With the raising of new funds and competition intensifying, the traditional definition of infrastructure has been extended to assets that have similar characteristics and returns, such as waste management and car parks.

Leman said: “Now racier opportunities are scarcer, private equity funds are having to look at service stations and domiciliary care businesses. They much prefer services and don’t want to be left holding the baby.”

Consultants also expect infrastructure funds to look around the world for opportunities, including in non-Organisation for Economic Co-operation and Development countries. CVC is examining sub-Saharan Africa for a new fund and the infrastructure joint venture between Macquarie and Renaissance Capital is understood to be launching a Russia and Commonwealth of Independent States fund this month.

• The volume of infrastructure financing this year is likely to continue at last year’s pace, says a report by rating agency Standard & Poor’s.

Last year was another bumper year for global infrastructure finance, fuelled by record levels of M&A activity driven by asset-hungry funds.

Infrastructure-related deals worldwide last year were worth $322bn (€216bn), just shy of the $342bn spent in 2006, according to S&P.

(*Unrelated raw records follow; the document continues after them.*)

C14H16CdN10O8 in No. 2 by r2SCAN+rVV10 shifted to the HSE06 gap => index of refraction at 58° to the a-axis for a wavelength of 589 nm 1.49, n (λ = 589 nm, E at 46° to b) 1.87, index of refraction at 35° to the a-axis for a wavelength of 589 nm 2.10
C14H20Cl4N2O4U in No. 2 by r2SCAN+rVV10 shifted to the HSE06 gap => n (λ = 589 nm, E at 42° to b) 1.61, principal index of refraction at λ = 589 nm with vibration direction 45° from c 1.77, n (λ = 589 nm, E at 48° to b) 1.78
Nb8FeMn3O24 in No. 3 by r2SCAN+U shifted to the HSE06 gap => n_b(589 nm) 2.35, refractive index n for 589 nm light polarised nearly normal to the b–c plane 2.45, principal index of refraction at λ = 589 nm with vibration direction 3° from c 2.49
C7H6Cl2N2S in No. 2 by r2SCAN+rVV10 shifted to the HSE06 gap => n (λ = 589 nm, E at 47° to b) 1.67, n (λ = 589 nm, E at 43° to b) 1.91, principal index of refraction at λ = 589 nm with vibration direction 33° from c 2.13
GaSbO3 in Cc by r2SCAN shifted to the HSE06 gap => n_b(589 nm) 2.03, index of refraction at 51° to the a-axis for a wavelength of 589 nm 2.03, principal index of refraction at λ = 589 nm with vibration direction 29° from c 2.11
NpAc2Cs3Te6 in No. 12 by r2SCAN+rVV10 shifted to the HSE06 gap => RI at 589 nm (close to the ab-plane normal) 2.37, n_b(589 nm) 2.51, index of refraction at 3° to the a-axis for a wavelength of 589 nm 2.59
Zn3AsAt3 in Pm by r2SCAN+rVV10 shifted to the HSE06 gap => n_b(589 nm) 2.85, index of refraction at 23° to the a-axis for a wavelength of 589 nm 2.89, principal index of refraction at λ = 589 nm with vibration direction 23° from c 2.91
BiSr4SbO in No. 107 by r2SCAN shifted to the HSE06 gap+SOC => ordinary index n_o at 589 nm (E ⊥ c) 3.28, n (E ∥ c, λ = 589 nm) 3.40
AlYS3 in No. 62 by r2SCAN shifted to the HSE06 gap => real part of the refractive index for E ∥ a at 589 nm 2.74, n_b(589 nm) 2.69, n (E ∥ c, λ = 589 nm) 2.69
Li3MnVP4O14 in No. 1 by r2SCAN+U shifted to the HSE06 gap => index of refraction at 53° to the a-axis for a wavelength of 589 nm 1.61, principal index of refraction at λ = 589 nm with vibration direction 44° from c 1.64, principal index of refraction at λ = 589 nm with vibration direction 46° from c 1.66
Be8Rb6O11 in No. 2 by r2SCAN shifted to the HSE06 gap => index of refraction at 45° to the a-axis for a wavelength of 589 nm 1.61, n (λ = 589 nm, E at 37° to b) 1.61, principal index of refraction at λ = 589 nm with vibration direction 46° from c 1.63
PbGa2UCl8 in P2/m by r2SCAN+rVV10 shifted to the HSE06 gap => principal index of refraction at λ = 589 nm with vibration direction 31° from c 1.90, n_b(589 nm) 1.98, index of refraction at 36° to the a-axis for a wavelength of 589 nm 2.05
Hf3Lu4O12 in No. 2 by r2SCAN shifted to the HSE06 gap => n (λ = 589 nm, E at 53° to b) 2.00, index of refraction at 29° to the a-axis for a wavelength of 589 nm 2.03, n (λ = 589 nm, E at 39° to b) 2.04
RbAgZnCl4 in P21/m by r2SCAN+rVV10 shifted to the HSE06 gap => n_b(589 nm) 1.75, index of refraction at 43° to the a-axis for a wavelength of 589 nm 1.76, principal index of refraction at λ = 589 nm with vibration direction 25° from c 1.79
C12H21F2NO3S in P21 by r2SCAN+rVV10 shifted to the HSE06 gap => principal index of refraction at λ = 589 nm with vibration direction 36° from c 1.56, n_b(589 nm) 1.61, index of refraction at 12° to the a-axis for a wavelength of 589 nm 1.62
C5H3NO5 in No. 15 by r2SCAN+rVV10 shifted to the HSE06 gap => index of refraction at 18° to the a-axis for a wavelength of 589 nm 1.71, principal index of refraction at λ = 589 nm with vibration direction 36° from c 1.96, n_b(589 nm) 2.12
Na2BaMnP2O8 in No. 164 by r2SCAN+U shifted to the HSE06 gap => ordinary index n_o at 589 nm (E ⊥ c) 1.67, n (E ∥ c, λ = 589 nm) 1.69
Sr4GeSe5 in No. 79 by r2SCAN+rVV10 shifted to the HSE06 gap => ordinary index n_o at 589 nm (E ⊥ c) 2.62, n (E ∥ c, λ = 589 nm) 2.54
AgFe2I2Br6 in P-1 by r2SCAN+U+rVV10 shifted to the HSE06 gap => principal index of refraction at λ = 589 nm with vibration direction 38° from c 2.05, index of refraction at 38° to the a-axis for a wavelength of 589 nm 2.24, n (λ = 589 nm, E at 47° to b) 2.63
VPO4·2H2O in No. 14 by r2SCAN+U shifted to the HSE06 gap => principal index of refraction at λ = 589 nm with vibration direction 48° from c 1.66, index of refraction at 19° to the a-axis for a wavelength of 589 nm 1.68, n_b(589 nm) 1.68
C8H12NO5PS2 in P21/m by r2SCAN+rVV10 shifted to the HSE06 gap => index of refraction at 36° to the a-axis for a wavelength of 589 nm 1.58, n_b(589 nm) 1.75, principal index of refraction at λ = 589 nm with vibration direction 18° from c 1.85
Sr2HoPaBi4 in P2/m by r2SCAN+rVV10 shifted to the HSE06 gap => refractive index n for 589 nm light polarised nearly normal to the b–c plane 3.22, n_b(589 nm) 3.88, principal index of refraction at λ = 589 nm with vibration direction 4° from c 3.46
PuBr2Cl2 in Cmmm by r2SCAN+rVV10 shifted to the HSE06 gap => real part of the refractive index for E ∥ a at 589 nm 1.99, n_b(589 nm) 2.30, n (E ∥ c, λ = 589 nm) 2.23
ThLiRbCl6 in No. 163 by r2SCAN+rVV10 shifted to the HSE06 gap => ordinary index n_o at 589 nm (E ⊥ c) 1.66, n (E ∥ c, λ = 589 nm) 1.64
Re at the [1$\bar{1}$0] Σ19 (116) symmetric tilt grain boundary in bcc Mo, one solute atom per 0.61 nm² | GGA-PBEsol (remark: only its sign in r2SCAN was checked against measurements) | Rice-Wang change in the work of separation per solute atom (negative if embrittling) (solute at its most stable site on either fracture surface): 0.32 eV
nitrogen at the Σ9 (114)[1$\bar{1}$0] symmetric tilt grain boundary in fcc copper, one solute atom per 1.08 nm² | r²SCAN (remark: only its sign was checked against measurements; the fracture surfaces are metastable) | Rice-Wang change in the work of separation per solute atom (negative if embrittling) (solute left where the cleavage finds it): -0.27 eV | change in the work of separation per area (solute left where the cleavage finds it): -0.04 J/m²
Cl on the Ni sublattice at the Σ9 (221)[1$\bar{1}$0] symmetric tilt GB of CsCl-ordered NiAl, one solute atom per 0.74 nm² | r²SCAN (remark: not checked against measurements; the fracture surfaces are metastable; a lower, rearranged form isn't counted; the cut leaves faces that lie above the crystal's plain ones) | Rice-Wang change in the work of separation per solute atom (negative if embrittling) (solute at its most stable site on either fracture surface): -4.81 eV | change in the work of separation per area (solute at its most stable site on either fracture surface): -1.04 J/m² | free-surface segregation energy from a substitutional site in bulk NiAl (negative if bound) (solute at its most stable site on either fracture surface): -6.07 eV
Mo impurity at the hcp-Ru Σ13(31$\bar{4}$0)[0001] STGB, one solute atom per 0.83 nm² | RPBE (remark: only its sign in r2SCAN was checked against measurements; the host has moments that may be an artifact) | Rice-Wang change in the work of separation per solute atom (negative if embrittling) (solute at its most stable site on either fracture surface): -0.01 eV
S at the Σ5 (310)[001] symmetric tilt grain boundary in fcc Ir, one solute atom per 0.94 nm² | RPBE (remark: only its sign in r2SCAN was checked against measurements) | Rice-Wang change in the work of separation per solute atom (negative if embrittling) (solute at its most stable site on either fracture surface): -3.41 eV
hydrogen at the Σ5 (001) twist grain boundary in face-centered cubic rhodium, one solute atom per 0.72 nm² | r²SCAN (remark: only its sign was checked against measurements) | Rice-Wang change in the work of separation per solute atom (negative if embrittling) (solute at its most stable site on either fracture surface): -0.60 eV | change in the work of separation per area (solute at its most stable site on either fracture surface): -0.13 J/m²
interstitial C at the metastable form of the Σ5 (310)[001] symmetric tilt grain boundary in θ-CuAl2, one solute atom per 0.91 nm² | GGA-PBEsol (remark: not checked against measurements; a lower structure may exist) | Rice-Wang change in the work of separation per solute atom (negative if embrittling) (solute at its most stable site on either fracture surface): 0.04 eV
S substituting for Co at the coincidence interface of Si-terminated CoSi2(111) with Ru(0001), one solute atom per 0.86 nm², matched at 7:13 surface cells, rotated by 5.2°, Ru strained by 2% and 2% | RPBE (remark: the same calculation in r2SCAN missed its lab check; an idealized interface, with no sites tried inside the Ru; the conductor would break within itself first) | Rice-Wang change in the work of separation per solute atom (negative if embrittling) (solute on the CoSi2 fracture surface): -1.71 eV
Si at the coincidence interface of Mo(110) with N-terminated wurtzite AlN(000-1), one solute atom per 0.84 nm², matched at 6:5 surface cells, rotated by 19.5°, AlN strained by 1.4% and -0.6% | RPBE (remark: the same calculation in r2SCAN missed its lab check; an idealized interface, with no sites tried inside the AlN) | Rice-Wang change in the work of separation per solute atom (negative if embrittling) (solute on the Mo fracture surface): -0.59 eV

However, the agency warned infrastructure might not be a safe haven in a global recession. In a volatile market, bankers and investors might have expected infrastructure to remain a safe asset class and offer stable returns with little risk. But S&P said bank lenders and institutional investors had traded favourable debt terms against the management of credit risk during the infrastructure finance boom.

With the cycle turning in global credit markets, these loosely structured and highly leveraged acquisition loans are looking less attractive.

S&P estimated that up to $34bn of leveraged infrastructure loans could be left paralysed under present market conditions.

It highlighted the combination of project finance structuring techniques with the slacker covenants prevalent in leveraged finance. This new form of acquisition hybrid lending has allowed sponsors to acquire assets at record-breaking debt multiples but has dragged down credit quality in the infrastructure sector.